The Ethics of Nuclear-Waste Disposal
Regarding the editorial "Energy and Nuclear Waste," Oct. 23: The Monitor seems to be trying very hard to take a balanced viewpoint on this issue. Unfortunately, being balanced does nothing more than legitimize an unethical position.
It would be unethical and illegal for me to run a dynamite factory in the middle of a residential neighborhood, regardless of how safely I operated the facility. Why then is it legal for a power company to do something that could poison several thousand neighborhoods? The reason that radioactive waste is being stored on a temporary basis and has been building up for the last 25 years at the plant site is that there is no place to put it. There is no such thing as an acceptable burial site for nuclear was te.
Regarding the proposed burial sites the editorial states: "... it seems reasonable to allow further tests in which small amounts of carefully packaged radioactive waste would be placed in these repositories." It sounds reasonable, but it isn't. The Yucca Mountain region in Nevada, which our government wants so badly to use as a nuclear-waste dump, rightfully belongs to the Shoshone people. They were forced off their homeland, even jailed for resisting their removal, so that we could blow up atomic bombs and dump nuclear waste on the land. These actions are outrageous, and by failing to condemn them we are allowing them to continue. Let's stop trying to be "reasonable" with immoral actions, and let's expose them for what they are. Joel Pierce, Monarch Beach, Calif. While the editorial on nuclear waste is most timely,much more needs to be said. Indeed the energy bill, as finalized, will not prompt sighs of relief among involved and informed people, as the editorial so well puts it. The measure is replete with costly concessions to such pressure groups as the environmental movement and is loaded with "pork" in the form of tax and other goodies to encourage production of alternative motor-vehicle fuels.

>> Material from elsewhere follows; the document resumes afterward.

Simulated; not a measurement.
{"material": "amorphous Si₆₃Al₃₇ oxynitride with 17% N", "family": "silicate glasses and oxynitrides", "design": {"base": "Si", "second": "Al", "second_percent": 37, "third": null, "third_percent": 0, "fourth": null, "fourth_percent": 0, "nitrogen": 17}, "nominal_atomic_percent": {"Al": 13.84, "N": 10.64, "O": 51.95, "Si": 23.57}, "method": "The learned potential PET-MAD-S 1.6 cooled 6 melts of about 101 atoms (starting temperature 3700 to 4400 K) at 80 to 96 K/ps, with its pressure corrected to DFT's, to 45% of their starting temperature, and then to 300 K in a few ps. r²SCAN+rVV10 then relaxed each glass's atoms and volume at 0 K. Springs kept the hot anions from pairing. So fast a quench leaves more disorder than a real glass has, and the composition may really crystallise or unmix. VASP then calculated the cells in r²SCAN+rVV10 at one k-point, without spin. A cell counts as relaxed if no force is over 0.15 eV/Å. A learned potential proposes how the ions follow a strain or a field, and directions in which it slides are pinned. That can leave one cell's modulus a fifth too high. The moduli are Voigt's averages, an upper bound. Neighbours are counted within 1.32 times the cation's usual distance to its three nearest anions, and their means are over the cations. The mean bond length averages each kind of bond's median. The formation energy is from the elements' crystals and molecules, whose runs had their own cutoff and k-meshes, with no correction. The electrons' responses are plain r²SCAN's. The spectrum is of independent electrons on a finer mesh, with the empty bands raised by HSE06's shift. Tauc's line is fitted where α is 30,000 to 200,000 per cm, and no gap is given where it ends well below the cells' lowest transitions. The index is at 633 nm, from ε∞ in a finite field, with that spectrum's dispersion.", "check_against_measurements": {"summary": "Against measurements on dense films and bulk glasses of oxides and oxynitrides, this method's mean error, and its root-mean-square error in a change, were: density 1% low and 5% (45 cases); Young's modulus 18% low and 21% (29 cases); index 1% high and 3% (34 cases); dielectric constant κ 3% low and 37% (76 cases); Tauc gap 13% low and 23% (31 cases, and 1 with no value). Over amorphous materials of all sorts, they were 1% high and 2% for 50 bond lengths, and 1% high and 13% for 53 coordination numbers. No formation energy or thermal conductivity was compared.", "properties": {"density": {"bar": "met", "least_change_taken_as_resolved": "12%"}, "Young's modulus": {"bar": "missed, with an error in a change of 21% (23% among films), against a bar of 11% and 64% for predicting no change", "least_change_taken_as_resolved": "26%"}, "refractive index": {"bar": "missed, with an error in a change of 4.1% among films, against a bar of 3.5% and 19% for predicting no change", "least_change_taken_as_resolved": "7%"}, "dielectric constant κ": {"bar": "missed, with an error in a change of 37% (45% among films), against a bar of 15% and 90% for predicting no change", "least_change_taken_as_resolved": "57%"}, "Tauc gap": {"bar": "missed, with an error in a change of 23%, against a bar of 9% and 39% for predicting no change", "least_change_taken_as_resolved": "26%"}, "mean bond length": {"bar": "missed, with an error in a change of 2.7% among films, against a bar of 2% and 22% for predicting no change", "least_change_taken_as_resolved": "4%"}, "mean coordination number": {"bar": "missed, with an error in a change of 13% (15% among films), against a bar of 10% and 69% for predicting no change", "least_change_taken_as_resolved": "17%"}}}, "density_g_per_cm3": {"mean": 2.637, "standard_error": 0.042, "cells": 6}, "youngs_modulus_gpa": {"mean": 107.584, "standard_error": 4.061, "cells": 6}, "refractive_index": {"mean": 1.621, "standard_error": 0.011, "cells": 4}, "static_dielectric_constant": {"mean": 5.943, "standard_error": 0.447, "cells": 4}, "tauc_gap_ev": {"mean": 5.792, "standard_error": 0.139, "cells": 4}, "mean_coordination": {"mean": 4.053, "standard_error": 0.012, "cells": 6}, "mean_bond_length_angstrom": {"mean": 1.707, "standard_error": 0.003, "cells": 6}, "formation_energy_ev_per_atom": {"mean": -2.642, "standard_error": 0.015, "cells": 6}, "reuss_lower_bound_on_youngs_modulus_gpa": 100.018, "neighbours": {"Al": {"N": {"number": 0.81, "median_distance_angstrom": 1.857}, "O": {"number": 3.345, "median_distance_angstrom": 1.795}}, "N": {"Al": {"number": 1.062, "median_distance_angstrom": 1.857}, "Si": {"number": 2.0, "median_distance_angstrom": 1.711}}, "O": {"Al": {"number": 0.895, "median_distance_angstrom": 1.795}, "Si": {"number": 1.398, "median_distance_angstrom": 1.626}}, "Si": {"N": {"number": 0.901, "median_distance_angstrom": 1.711}, "O": {"number": 3.092, "median_distance_angstrom": 1.626}}}, "spectrum": {"note": "Near and below the gap it includes the defect states that so fast a quench leaves.", "photon_energy_ev": [4.8, 5.3, 5.8, 6.3, 6.8, 7.3, 7.8, 8.3, 8.8], "epsilon_2": [0.003, 0.014, 0.058, 0.102, 0.202, 0.41, 0.628, 0.898, 1.216]}, "notes_on_the_results": {"remarks": ["HSE06's highest filled and lowest empty levels at Γ, which may be a defect's, lie 5.02, 4.88, 4.38, 5.09 eV apart in the cells. It puts the six levels on each side of the gap 1.01 eV further apart, on average, than r²SCAN does.", "Tauc's line is fitted to the cells' mean r²SCAN spectrum of independent electrons, raised by that much, where α is 30,000 to 200,000 cm⁻¹. α first reaches 10,000 cm⁻¹ at 5.85 eV and 100,000 cm⁻¹ at 7.60 eV.", "The cells' own indices are 1.651, 1.599, 1.617, 1.617, and those cells' mean density is 2.611 g/cm³."]}, "run_times": ["melt and quench on the learned potential PET-MAD-S 1.6 (with VASP's single points, to correct its pressure), 6 runs (99 to 104 atoms): 7,264 to 8,167 s each on 4 vCPUs (AMD EPYC).", "r²SCAN+rVV10 relaxation in VASP, 6 runs (99 to 104 atoms): 164 to 394 s each on 16 vCPUs (AMD EPYC, Intel Xeon).", "r²SCAN response to a field in VASP, 4 runs (99 to 104 atoms): 750 to 1,029 s each on 16 vCPUs (AMD EPYC, Intel Xeon).", "r²SCAN+rVV10 force constants in VASP, 4 runs (99 to 104 atoms): 343 to 739 s each on 16 vCPUs (AMD EPYC, Intel Xeon).", "r²SCAN+rVV10 elastic constants in VASP, 6 runs (99 to 104 atoms): 560 to 1,049 s each on 16 vCPUs (AMD EPYC, Intel Xeon).", "HSE06 levels in VASP, 4 runs (99 to 104 atoms): 120 to 138 s each on 16 vCPUs (AMD EPYC, Intel Xeon).", "r²SCAN optical spectrum in VASP, 4 runs (99 to 104 atoms): 279 to 564 s each on 16 vCPUs (AMD EPYC, Intel Xeon).", "r²SCAN response to a field in VASP (again, by damped steps, as the Born charges had missed their sum rule) (104 atoms): 2,268 s on 16 vCPUs (AMD EPYC)."]}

The editorial is accurate in observing that the radioactive-waste situation is perhaps the most pressing issue the energy bill addresses. Its history is one of political vacillation and timidity in the face of obstructionist tactics employed by environmentalists who are intent on keeping nuclear development halted by preventing the designation of any waste repository.
While the provision for simplified procedures for licensing nuclear reactors appears to be a favorable development, the virtually certain overall result of this legislative monstrosity will be greatly increased electricity costs to Americans and higher taxes levied to provide the "pork" to special-interest recipients. Earl Eigabroadt, Port Orchard, Wash.
I was a bit disgruntled after reading the Justice page article "Prison Education Rankles Critics," Oct. 13. I could have taken the route of gang activity and crime many of my classmates took out of high school in the Los Angeles County School District. Instead, I took the path to college. Now I have a $20,000 debt in student loans to pay for along with my degree. I tap into the same fund as prison inmates, federal Pell grants, to help finance my college education.
I receive just enough from this fund to cover the cost of my books, for which I am truly grateful. Yet why do those who commit crimes and go to prison receive the priceless gift of a fully financed, debt-free education? An education in order to obtain a high school diploma in our prisons is perfectly understandable; this is free to us all; but college level and graduate degrees? I think not; at least not on the tab of taxpayers. Amy Stacy, Durham, N.H.